Custom Search

วันอาทิตย์ที่ 27 กันยายน พ.ศ. 2552

The royal Ploudhing Ceremony

The annual Ploughing Ceremony usually takes place in May every year at Sanam Luang near the Grand Palace in Bangkok. The ceremony has been performed since ancient times and designed to give an auspicious beginning to the new planting season.
In fact, the Ploughing Ceremony is of Brahman origin and it was practised even before the birth of Lord Buddha who, then a Prince, used to take part in the ceremony. The auspicious day and time are to set by the Royal Brahman astrologers. Nowadays, although Their Majesties are present at the ceremony, the King no longer takes the leading role, His Majesty the King appoints the Ploughing Lord as his representative to carry out the rites. During this colourful ceremony, the amount of rainfall to be expected in the coming season is forecast. The Ploughing Lord is offered a choice of three lengths of cloth, all looking identical, if his choice is the longest one there will be little rain during the coming year; if it is the shortest one, rain will be plentiful while the one of medium length indicates average rain.
After donning the piece of cloth, called “Panung”, the Ploughing Lord then ploughs furrows in Sanam Luang with a sacred plough of red and gold drawn by sacred white bulls and followed by four consecrated ladies who carry gold and silver baskets filled with rice seed.
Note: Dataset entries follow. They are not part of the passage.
{"compound": "ordered Mg0.5Zn0.5Se", "space_group": "R3m", "method": "PBEsol", "bulk modulus [GPa]": 55}
{"compound": "ordered GaTe0.5Se0.5", "space_group": "R3m", "method": "PBE+D4", "remark": "without LO-TO splitting", "highest zone-center phonon [cm⁻¹]": 290}
{"compound": "V2NbC3", "space_group": "P-3m1", "method": "MACE-MPA-0 (machine-learned potential)", "shear modulus (Hill average) [GPa]": 184.5, "Young's modulus (Hill average) [GPa]": 464.8, "elastic constant C11 [GPa]": 542.4, "elastic constant C12 [GPa]": 179.3, "elastic constant C13 [GPa]": 233.8, "elastic constant C33 [GPa]": 523.9}
{"compound": "ordered In0.5Al0.5Sb", "space_group": "P3m1", "system": "P3m1 ordered phase, 17% dissimilar pairs", "method": "PET-MAD-S 1.6 (machine-learned potential)", "volume [Å³ per atom]": 32.2}
{"compound": "ordered W0.5Mo0.5", "space_group": "Cmmm", "system": "+4.5% (010) biaxial strain", "method": "PBE", "volume [Å³ per atom]": 16.8}
{"compound": "hexagonal close-packed Ru", "system": "at a pressure of 2 GPa", "method": "EAM (force field)", "volume [Å³ per atom]": 13.5, "observed": "Ru (P63/mmc) at ambient pressure: volume = 13.55 Å³/atom (diffraction)"}
{"compound": "ordered TiSi0.75Ge0.25", "space_group": "C2/m", "method": "r2SCAN", "density of states within about 0.4 eV of the Fermi level [states/eV per atom]": 0.571}
{"compound": "AlMn3", "space_group": "Fm-3m", "method": "PET-OMat-S (machine-learned potential)", "remark": "not the ground state", "shear modulus (Hill average) [GPa]": 83.33, "Young's modulus (Hill average) [GPa]": 205.6, "elastic constant C11 [GPa]": 198.1, "elastic constant C12 [GPa]": 94.06, "elastic constant C44 [GPa]": 114.3, "Poisson's ratio (Hill average)": 0.234}
{"compound": "OSrTeZn", "space_group": "Cmcm", "method": "PBEsol", "volume [Å³ per atom]": 23.9}
{"compound": "ZnO", "space_group": "F-43m", "method": "PBE+D3(BJ)", "bulk modulus [GPa]": 136, "observed": "ZnO (zincite, P63mc): bulk modulus = 141.1 GPa (adiabatic)"}
{"compound": "ordered In0.125Ga0.25Al0.625N", "space_group": "P-42m", "system": "-1.5% (001) biaxial strain, out-of-plane dimension fixed", "method": "PBE", "remark": "doubtful", "hole mass (harmonic mean over directions) [m_e]": 0.581}
{"compound": "BN", "space_group": "P-6m2", "system": "+3% (0001) biaxial strain", "method": "vdW-DF", "lowest optical phonon at the zone centre (negative if imaginary) [cm⁻¹]": 44.39}
{"compound": "Ge3Hf3N8", "space_group": "R-3m", "method": "PET-OMAD-S (machine-learned potential)", "remark": "without LO-TO splitting", "highest zone-center phonon [cm⁻¹]": 786}
{"compound": "Ga4AlAs5", "space_group": "I-4", "method": "PBEsol", "electron effective mass [electron masses]": 0.04}
{"compound": "CCrNbSi", "space_group": "R3m", "method": "PBE", "magnetic moment [μB per atom]": 0.15}
{"compound": "ScTaPd6", "space_group": "P4/mmm", "method": "PBEsol", "lattice constant a [Å]": 3.921, "lattice constant c [Å]": 7.863, "density [g/cm³]": 11.88, "mean distance to the nearest neighbour [Å]": 2.745, "shortest distance from Ta to its first shell of neighbours [Å]": 2.735, "longest distance from Ta to its first shell of neighbours [Å]": 2.772}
Simulation summary

[r2SCAN meta-GGA] monoclinic Ga2B2N2SbAs in Pm: ΔEf = -0.13 eV atom⁻¹
[PBE+D3] orthorhombic CsRbO2 in Imm2, (100) facet, slab thickness = 10.5 Å: CBM depth below vacuum = 1.07 eV
[DFT (PBEsol)] hexagonal NbCrGe in P-62m: ΔEf = -0.33 eV atom⁻¹
[rSCAN] AlSb in F-43m (remark: doubtful: it includes the strain energy of another functional's geometry): ΔEf = -0.27 eV atom⁻¹ [experimental value: formation enthalpy = -50.2 kJ/mol (zincblende, 300 K)]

Computed values

DFT-HSE06 run on 2H-CuScO2 (P63/mmc) finished: formation energy per atom = -2.53 eV atom⁻¹
DFT-r2SCAN run on Ba4MoO4(PO4)2 (P-3m1, #164) finished: mass per unit volume = 5.03 g/cm³, signed distance to the hull of all other phases (positive above) = 49 meV/atom, E_coh = 5.85 eV atom⁻¹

Calculated properties

## (2×1)-reconstructed Si(100) surface with one H per dimer atom, of which 6.8 per nm² are then replaced with Cl, recoil ejection of Cl from the surface, PKA: outermost Cl with 1 Cl–Si bond to the surface, direction: outward normal, cell: 1.18 nm², temperature: 0 K
HSE06 on r2SCAN geometries results
remark: the same calculation in r2SCAN missed its lab check on differences between elements' cohesive energies
vertical dissociation energy for removing a neutral chlorine atom at fixed geometry: 4.06 eV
PBEsol run on Cd4SSe3 [Cm], +2% uniaxial strain along [010] finished: directional harmonic mean hole mass ⟨1/mh*⟩⁻¹ = 0.187 m₀, strain energy = 1.408 meV atom⁻¹, uniaxial tensile stress (negative in compression) = 0.876 GPa
r2SCAN run on galena (PbS) [Fm-3m, no. 225] finished: directional harmonic mean hole mass ⟨1/mh*⟩⁻¹ = 0.150 m₀, melting point = 1328 K; vs experimental value: hole mass 0.1 m_e (halite, density-of-states), melting point 1120 °C
PBEsol run on CsPbIF₂ [P4/mmm, no. 123] finished: directional harmonic mean hole mass ⟨1/mh*⟩⁻¹ = 0.262 m₀
AM05 run on orthorhombic MgSiN₂ [Pna2₁, no. 33] finished: directional harmonic mean hole mass ⟨1/mh*⟩⁻¹ = 1.387 m₀
PW91 run on Li₂AgAuPd₂O₄ [Pmm2, no. 25] finished: directional harmonic mean hole mass ⟨1/mh*⟩⁻¹ = 0.493 m₀
r2SCAN run on Ga2AlAs3 [P3m1] finished: directional harmonic mean hole mass ⟨1/mh*⟩⁻¹ = 0.193 m₀
PBEsol run on thortveitite (Sc₂Si₂O₇), under biaxial strain of +3% in the (001) plane, other dimensions fixed (remark: doubtful: the differences between the cells may be largely numerical noise or rounding) finished: directional harmonic mean hole mass ⟨1/mh*⟩⁻¹ = 2.086 m₀
vdW-DF2 run on CdHgBe₃Se₅ [Imm2, no. 44], [100] axis strained uniaxially by +2.4% finished: directional harmonic mean hole mass ⟨1/mh*⟩⁻¹ = 0.320 m₀
r2SCAN run on Ga₆AlSb₇ [Imm2, no. 44], at a pressure of 6 GPa finished: directional harmonic mean hole mass ⟨1/mh*⟩⁻¹ = 0.125 m₀
PBEsol run on In2GaP3 [P3m1], +1% biaxial strain in the (0001) plane finished: directional harmonic mean hole mass ⟨1/mh*⟩⁻¹ = 0.145 m₀, strain energy = 2.036 meV atom⁻¹, mean biaxial stress (tension positive) = 1.422 GPa
PBEsol run on Ba3ZrSn2O9 [Cmmm], on the lattice of Ba3ZrTi2O9 (remark: doubtful) finished: directional harmonic mean hole mass ⟨1/mh*⟩⁻¹ = 1.366 m₀
PBE run on ScAlSi2O7 [C2] (remark: doubtful) finished: directional harmonic mean hole mass ⟨1/mh*⟩⁻¹ = 2.760 m₀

{"compound": "UScS3", "space_group": "#63", "system": "at 600 K", "method": "r2SCAN meta-GGA", "intragrain lattice thermal conductivity along a for a grain size of 100 nm [W/m-K]": 2.4, "lattice contribution to the thermal conductivity along b within one grain of size 100 nm [W/m-K]": 0.84, "single-grain lattice thermal conductivity κ_l (c axis, 100 nm grain) [W/m-K]": 1.7}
DFT results

HSE06 run on CaIn(BO3)2 (R-3) finished: computed band-gap energy = 0.00 eV
r2SCAN run on KAg3Mn(CN)6 (P312) finished: slope of E_g versus pressure = -179 meV/GPa, computed volumetric deformation potential of the energy gap = 2.65 eV, computed dE_g^dir/d ln V = 2.64 eV, d ln M/d ln V = -0.03, K = 14.7 GPa
r2SCAN+U+rVV10 run on LiMoBr6 (C2/m) finished: computed band-gap energy = 0.32 eV
r2SCAN+rVV10 run on praseodymium bromide (PrBr3) (P6_3/m) (remark: 4f levels left out) finished: slope of E_g versus pressure = 28.3 meV/GPa, computed volumetric deformation potential of the energy gap = -0.95 eV, computed dE_g^dir/d ln V = -0.95 eV, K = 33.7 GPa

Walking alongside the plough are Brahmans who are chanting and blowing conch shells.
When the ploughing is finished the bulls are presented with seven different foods and drink, i.e. rice seed, beans, maize, hays, sesame seed, water and alcoholic liquor. Whatever the bulls choose to eat or drink, it is forecast that this will be plentiful during the year.
After the ceremony has ended, the crowds scramble for the seeds sown by the Ploughing Lord as the seeds are regarded as things that twill bring the owners wealth and good luck. The farmers will mix the seeds with their own rice to ensure a good crop in the coming year.